(Reuters) - Penn State University could face a record government penalty, potentially in the millions, for failing to report campus crime, including Jerry Sandusky’s child sex abuse, experts said on Thursday.
The U.S. Department of Education is investigating Penn State for possible violations of the Clery Act, which requires colleges to collect and report daily and annual crime statistics and issue timely warnings to students and others.
The DOE is seeking school records from 1998 to 2011, a 13-year span in which Sandusky, a former assistant football coach, sexually abused boys in campus showers amid what investigators say was a cover-up by the university to shield its reputation.
Sandusky, 68, faces a sentence of as many as 373 years in prison after being convicted in June of sexually assaulting 10 boys.
Since the Clery Act requires schools to keep records going back only seven years, the DOE’s request for 13 years of records from Penn State is highly unusual, said Dolores Stafford, a campus security consultant and former chief of police at George Washington University in Washington.
“This is the most extensive Clery Act investigation ever conducted,” said S. Daniel Carter, director of a safety program at VTV Family Outreach Foundation in Centreville, Virginia.
Penn State declined to comment other than to say it was cooperating with all investigations, according to a spokesman.
The Clery Act was named for Jeanne Clery, who was raped and murdered in 1986 in her freshman dorm room at Lehigh University in Bethlehem, Pennsylvania, about 170 miles from Penn State.
Clery Act violators may be punished by fines of up to $27,500 per incident as well as loss of federal aid including grants, loans and work-study payments.
While such violations could put Penn State’s $660 million in annual federal student aid at risk, that money appears safe since the DOE has never used its biggest hammer - taking away federal funding - to punish a Clery Act violation.

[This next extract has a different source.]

Calculated properties

Task: estimate the the study of doping limits (r2SCAN, against HSE06's band edges) result for stannite CuZn$_2$GaSe$_4$ in I$\bar{4}$2m.
Answer: n-type doping limit below the conduction-band bottom 0.537 eV and p-type doping limit above the valence-band top 0.26 eV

The harshest penalty has been a $350,000 fine paid by Eastern Michigan University for several violations, including a failure to warn students after the 2006 murder of a classmate, which the school denied for months.
But Penn State could face a much bigger fine based on the number of criminal incidents that may have gone unreported.
“It would not surprise me if the fine at Penn State exceeds the fine at Eastern Michigan,” Stafford said.
‘TIP OF THE ICEBERG’
Carter agreed the penalty record could be shattered by Penn State, pointing to a scathing report released last week by former FBI Director Louis Freeh, which found Clery Act violations on the campus were egregious and systemic.
“There could be multiple millions of dollars in penalties,” Carter said. “The Sandusky incidents could potentially be the tip of the iceberg.”
Carter said DOE investigators would likely find years of discrepancies like those he found when he worked with Penn State as part of a security watchdog group founded by Clery’s parents.
Carter said he met with considerable resistance from Penn State before it finally disclosed 13 sexual offenses on campus in 2002. Its initial report showed zero.
Still, with Penn State’s endowment topping $1.8 billion, even a multimillion-dollar fine would be little more than a slap on the wrist. The school also faces an estimated $100 million in settlements with Sandusky’s victims.
The Clery Act, passed in 1990, requires allegations of campus crimes to be reported by school staff, from coaches to top administrators, so incidents can be posted and warnings issued.
The Freeh report said those were precisely the people who kept secrets at Penn State.
Part of the Freeh report discussed potential Clery violations, including Sandusky’s 1998 assault of an 11-year-old boy and the 2001 rape of a boy who appeared to be about 10 years old but whose identity remains unknown to investigators.
Both incidents occurred in the football locker room showers.
The victim’s mother reported the 1998 incident to campus police. According to the Freeh report, then-Police Chief Thomas Harmon told University Vice President Gary Schultz: “We’re going to hold off on making any crime log entry. At this point in time I can justify that decision because of the lack of clear evidence of a crime.”
In 2001, graduate assistant Mike McQueary saw the sexual assault and told football coach Joe Paterno, who told Athletic Director Tim Curley, who subsequently consulted with Schultz and university President Graham Spanier. No one ever went to police.
“Paterno, Curley and McQueary were obligated to report the 2001 Sandusky incident to the University Police Department for inclusion in Clery Act statistics and for determining whether a timely warning should be issued to the University community. No record exists of such a report,” the Freeh report said.